The board of French-based CMA CGM, the world’s third largest container shipping group, has just issued its financial statements for the year ended December 31, 2011.
According to chairman, Jacques R. Saadé, the group’s revenue was US$14.87-billion for the year, a 4% increase on 2010.
Volumes carried increased by 11%, outperforming the market’s 6.5% increase and reaching a record high of 10 016 000 TEUs.
The market environment was challenging, said Saade, shaped by overcapacity and the steep run-up in oil prices, with per-tonne bunker prices soaring 34% over the year.
EBITDA (profit before various deductions) stood at US$711-m, down from 2010, a year in which the entire container shipping industry reported record profits. The group ended the year with a consolidated net loss of US$30-m.
CMA CGM continued to assertively dispose of non-strategic assets during the year. It also strengthened its balance sheet by issuing US$500-m in ORA - French acronym for bonds redeemable for shares - equity notes to the Yildirim Group and raising an aggregate US$945-m through two bond issues denominated in dollars and euros.
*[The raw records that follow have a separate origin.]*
Ga -1.6 2.739 0.065
Ga -4.737 2.764 0.096
Ga 0.02 5.493 0.096
Ga 3.142 5.507 0.085
Ga 1.595 8.329 0.184
N -7.901 4.677 0.511
N 3.231 1.919 0.644
N -4.773 4.63 0.609
N 0.004 7.389 0.619
N 3.183 7.397 0.612
N -1.609 10.116 0.571
N -0.01 1.834 0.651
N -1.581 4.589 0.674
N 1.588 4.579 0.726
N 4.723 4.682 0.736
N 6.384 7.304 0.669
N -3.194 7.359 0.651
Ga 7.957 4.608 2.543
Ga 0 1.844 2.587
Ga 3.197 1.862 2.576
Ga -7.961 4.634 2.574
Ga -4.784 4.614 2.583
Ga -1.595 4.595 2.614
Ga 1.599 4.588 2.628
Ga 4.786 4.616 2.625
Ga 6.387 7.342 2.586
Ga -3.195 7.367 2.591
Ga -0.012 7.365 2.61
Ga 3.198 7.36 2.616
N 0 0 3.237
N -4.784 2.762 3.237
N -1.595 2.762 3.237
N 1.595 2.762 3.237
N 4.784 2.762 3.237
N -6.378 5.524 3.237
N -3.189 5.524 3.237
N 0 5.524 3.237
N 3.189 5.524 3.237
N 6.378 5.524 3.237
N -1.595 8.286 3.237
N 1.595 8.286 3.237
Ga 0 0 5.194
Ga -4.784 2.762 5.194
Ga -1.595 2.762 5.194
Ga 1.595 2.762 5.194
Ga 4.784 2.762 5.194
Ga -6.378 5.524 5.194
Ga -3.189 5.524 5.194
Ga 0 5.524 5.194
Ga 3.189 5.524 5.194
Ga 6.378 5.524 5.194
Ga -1.595 8.286 5.194
Ga 1.595 8.286 5.194
N -3.189 1.841 5.835
N 0 1.841 5.835
N 3.189 1.841 5.835
N -7.973 4.603 5.835
N -4.784 4.603 5.835
N -1.595 4.603 5.835
N 1.595 4.603 5.835
N 4.784 4.603 5.835
N 7.973 4.603 5.835
N -3.189 7.365 5.835
N 0 7.365 5.835
N 3.189 7.365 5.835
Ga -3.189 1.841 7.792
Ga 0 1.841 7.792
Ga 3.189 1.841 7.792
Ga -7.973 4.603 7.792
Ga -4.784 4.603 7.792
Ga -1.595 4.603 7.792
Ga 1.595 4.603 7.792
Ga 4.784 4.603 7.792
Ga 7.973 4.603 7.792
Ga -3.189 7.365 7.792
Ga 0 7.365 7.792
Ga 3.189 7.365 7.792
N 0 0 8.432
N -4.784 2.762 8.432
N -1.595 2.762 8.432
N 1.595 2.762 8.432
N 4.784 2.762 8.432
N -6.378 5.524 8.432
N -3.189 5.524 8.432
N 0 5.524 8.432
N 3.189 5.524 8.432
N 6.378 5.524 8.432
N -1.595 8.286 8.432
N 1.595 8.286 8.432
Ga 0 0 10.389
Ga -4.784 2.762 10.389
Ga -1.595 2.762 10.389
Ga 1.595 2.762 10.389
Ga 4.784 2.762 10.389
Ga -6.378 5.524 10.389
Ga -3.189 5.524 10.389
Ga 0 5.524 10.389
Ga 3.189 5.524 10.389
Ga 6.378 5.524 10.389
Ga -1.595 8.286 10.389
Ga 1.595 8.286 10.389
N -3.189 1.841 11.029
N 0 1.841 11.029
N 3.189 1.841 11.029
N -7.973 4.603 11.029
N -4.784 4.603 11.029
N -1.595 4.603 11.029
N 1.595 4.603 11.029
N 4.784 4.603 11.029
N 7.973 4.603 11.029
N -3.189 7.365 11.029
N 0 7.365 11.029
N 3.189 7.365 11.029
H -3.189 1.841 12.049
H 0 1.841 12.049
H 3.189 1.841 12.049
H -7.973 4.603 12.049
H -1.595 4.603 12.049
H 4.784 4.603 12.049
H -3.189 7.365 12.049
H 0 7.365 12.049
H 3.189 7.365 12.049
H -3.189 1.841 16.009
H 0 1.841 16.009
H 3.189 1.841 16.009
H -7.973 4.603 16.009
H -1.595 4.603 16.009
H 4.784 4.603 16.009
H -3.189 7.365 16.009
H 0 7.365 16.009
H 3.189 7.365 16.009
N -3.189 1.841 17.029
N 0 1.841 17.029
N 3.189 1.841 17.029
N -7.973 4.603 17.029
N -4.784 4.603 17.029
N -1.595 4.603 17.029
N 1.595 4.603 17.029
N 4.784 4.603 17.029
N 7.973 4.603 17.029
N -3.189 7.365 17.029
N 0 7.365 17.029
N 3.189 7.365 17.029
Ga 0 0 17.669
Ga -4.784 2.762 17.669
Ga -1.595 2.762 17.669
Ga 1.595 2.762 17.669
Ga 4.784 2.762 17.669
Ga -6.378 5.524 17.669
Ga -3.189 5.524 17.669
Ga 0 5.524 17.669
Ga 3.189 5.524 17.669
Ga 6.378 5.524 17.669
Ga -1.595 8.286 17.669
Ga 1.595 8.286 17.669
N 0 0 19.626
N -4.784 2.762 19.626
N -1.595 2.762 19.626
N 1.595 2.762 19.626
N 4.784 2.762 19.626
N -6.378 5.524 19.626
N -3.189 5.524 19.626
N 0 5.524 19.626
N 3.189 5.524 19.626
N 6.378 5.524 19.626
N -1.595 8.286 19.626
N 1.595 8.286 19.626
Ga -3.189 1.841 20.266
Ga 0 1.841 20.266
Ga 3.189 1.841 20.266
Ga -7.973 4.603 20.266
Ga -4.784 4.603 20.266
Ga -1.595 4.603 20.266
Ga 1.595 4.603 20.266
Ga 4.784 4.603 20.266
Ga 7.973 4.603 20.266
Ga -3.189 7.365 20.266
Ga 0 7.365 20.266
Ga 3.189 7.365 20.266
N -3.189 1.841 22.223
N 0 1.841 22.223
N 3.189 1.841 22.223
N -7.973 4.603 22.223
N -4.784 4.603 22.223
N -1.595 4.603 22.223
N 1.595 4.603 22.223
N 4.784 4.603 22.223
N 7.973 4.603 22.223
N -3.189 7.365 22.223
N 0 7.365 22.223
N 3.189 7.365 22.223
Ga 0 0 22.863
Ga -4.784 2.762 22.863
Ga -1.595 2.762 22.863
Ga 1.595 2.762 22.863
Ga 4.784 2.762 22.863
Ga -6.378 5.524 22.863
Ga -3.189 5.524 22.863
Ga 0 5.524 22.863
Ga 3.189 5.524 22.863
Ga 6.378 5.524 22.863
Ga -1.595 8.286 22.863
Ga 1.595 8.286 22.863
N 0 0 24.82
N -4.784 2.762 24.82
N -1.595 2.762 24.82
N 1.595 2.762 24.82
N 4.784 2.762 24.82
N -6.378 5.524 24.82
N -3.189 5.524 24.82
N 0 5.524 24.82
N 3.189 5.524 24.82
N 6.378 5.524 24.82
N -1.595 8.286 24.82
N 1.595 8.286 24.82
Ga -7.955 4.594 25.428
Ga -1.596 4.606 25.411
Ga -3.195 1.846 25.502
Ga 0.008 1.84 25.476
Ga 3.19 1.848 25.482
Ga -4.783 4.6 25.484
Ga 1.588 4.588 25.473
Ga 4.78 4.602 25.485
Ga 7.958 4.612 25.463
Ga -3.191 7.363 25.491
Ga -0.003 7.375 25.462
Ga 3.193 7.353 25.462
N -7.899 4.562 27.34
N -1.594 4.604 27.292
N 0.016 1.787 27.444
N 3.204 1.854 27.432
N 1.542 4.532 27.42
N -4.779 4.591 27.446
N 4.757 4.592 27.44
N 7.918 4.644 27.404
N 3.193 7.294 27.388
N -0.022 7.404 27.412
N -3.207 1.872 27.494
N -3.191 7.353 27.475
Ga 0.044 10.969 27.939
Ga -1.564 2.787 27.998
Ga -6.365 5.526 28.036
Ga -3.159 5.479 28.039
Ga -0.023 5.536 27.963
Ga 1.602 8.26 28.032
Ga 4.784 2.765 28.094
Ga 3.125 5.461 28.062
Ga 6.314 5.545 28.123
Ga -1.615 8.321 28.058
Ga 4.722 8.276 28.107
Ga 1.595 2.697 28.169
O 0.395 10.083 29.575
O -1.208 3.239 29.741
O 2.704 4.845 29.797
O -2.844 5.177 29.836
O -0.367 5.625 29.763
O 1.825 7.585 29.756
O 4.89 2.849 29.948
O -6.425 5.618 29.871
O 5.76 5.679 29.913
O 4.203 8.4 29.896
O -1.723 8.787 29.87
O 1.667 2.122 29.964
P -1.45 4.666 30.309
O 8.103 5.784 30.437
P -0.805 9.856 30.494
P 2.987 7.945 30.705
P -7.199 6.558 30.814
P 6.643 6.03 31.155
P 2.759 5.152 31.292
P 4.61 2.823 31.439
O 3.444 6.569 31.419
O -3.047 1.959 31.479
O -6.067 7.277 31.691
O -1.354 4.626 31.807
O -8.085 5.908 31.811
O 2.534 8.835 31.786
O 3.868 4.179 31.889
O -0.507 9.497 31.909
O 1.48 5.087 32.047
O 6.576 5.078 32.301
O -3.8 8.083 32.328
O -4.534 4.428 32.539
In -2.641 3.388 32.982
In 1.291 9.723 33.234
O -0.904 2.288 33.556
In -2.128 8.842 33.557
In 0.181 6.011 33.732
O -0.122 8.04 33.818
P -4.984 4.241 33.987
O -1.944 5.245 34.112
O 0.001 0.003 34.333
O -6.462 4.16 34.309
O -6.876 6.929 34.369
O -4.113 3.097 34.543
O 2.33 6.086 34.484
P -0.493 1.38 34.669
O -4.437 5.585 34.742
O -2.774 7.415 35.032
O 6.887 4.578 35.128
P -2.927 5.919 35.108
P 2.158 2.22 35.436
O 2.561 3.714 35.36
O 0.577 2.153 35.58
O 0.449 5.062 35.649
O -1.692 1.288 35.694
P 1.967 5.224 35.669
P 7.235 5.446 36.292
O -2.696 5.282 36.465
O 2.528 1.754 36.926
O 2.58 5.583 37.002
O 6.059 5.917 37.108
O 8.34 4.875 37.192
O 4.363 3.33 37.704
P -5.948 7.605 38.029
In 4.306 5.449 38.091
O -5.145 6.36 38.231
In -3.295 5.421 38.378
O -1.681 6.822 38.54
O 4.196 7.402 38.811
O -3.444 3.503 39.064
In 8.953 5.382 39.057
O 0.517 9.204 39.193
O 0.344 1.65 39.318
O 2.75 2.365 39.321
O 1.359 6.77 39.447
P -4.707 2.902 39.669
O -2.696 8.752 39.686
P -2.075 7.308 39.906
O 4.999 4.85 40.014
P 0.785 7.969 40.025
P 1.57 1.763 40.23
O -5.633 3.975 40.181
O 7.43 5.483 40.445
P 6.322 4.44 40.593
O -3.032 6.377 40.569
O -7.645 5.905 40.724
O -0.744 7.603 40.753
O 5.425 7.604 40.987
O 1.455 2.806 41.317
O 1.398 8.404 41.421
In -6.715 4.471 41.902
O 6.217 3.884 42.01
P 4.933 7.453 42.446
O 4.557 6.038 42.792
O -5.364 5.787 42.871
In 0.04 7.885 42.941
O 3.906 8.441 42.853
O -0.706 9.78 43.075
O 0.035 1.13 43.204
O -3.243 2.255 43.237
O 1.57 4.854 43.294
O -1.369 6.36 43.269
In 1.417 2.736 43.381
O 3.751 2.644 43.607
O -7.891 4.758 43.684
In 5.219 4.331 43.759
P 0.226 10.789 43.789
P -5.158 6.803 43.927
O -3.609 7.26 43.882
O 1.441 7.194 44.342
P -2.247 6.665 44.451
P 1.577 5.674 44.564
P -3.163 2.104 44.794
O 6.326 6.114 45.107
O 1.545 2.308 45.342
O -1.846 2.683 45.284
O 2.926 5.432 45.326
O -2.655 5.486 45.316
O -1.547 7.783 45.252
O -0.209 10.713 45.278
O -4.393 2.819 45.363
O 0.357 5.229 45.412
O -5.396 6.326 45.374
O 5.659 3.752 45.667
Ga 6.301 5.382 46.916
Ga -0.009 0.043 47.029
Ga 1.587 2.773 47.041
Ga -6.267 5.678 46.993
Ga 4.822 2.859 47.081
Ga -1.638 8.284 47.055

In its outlook for 2012, the group said that, although the beginning of the year was difficult for the entire industry, freight rates are now trending upwards, especially outbound Asia. Several shippers, including CMA CGM, have introduced significant rate increases as from March 1.
To enhance its operating performance, the group plans to continue implementing operating partnerships with MSC on the Asia/North Europe and South America lines and with Maersk on the Asia/Mediterranean, Adriatic and Black Sea trades. It will deploy increasingly efficient, modern and cost-effective vessels on every trade; and develop more innovative, high-quality information technology services thanks to the new strategic partnership with IBM.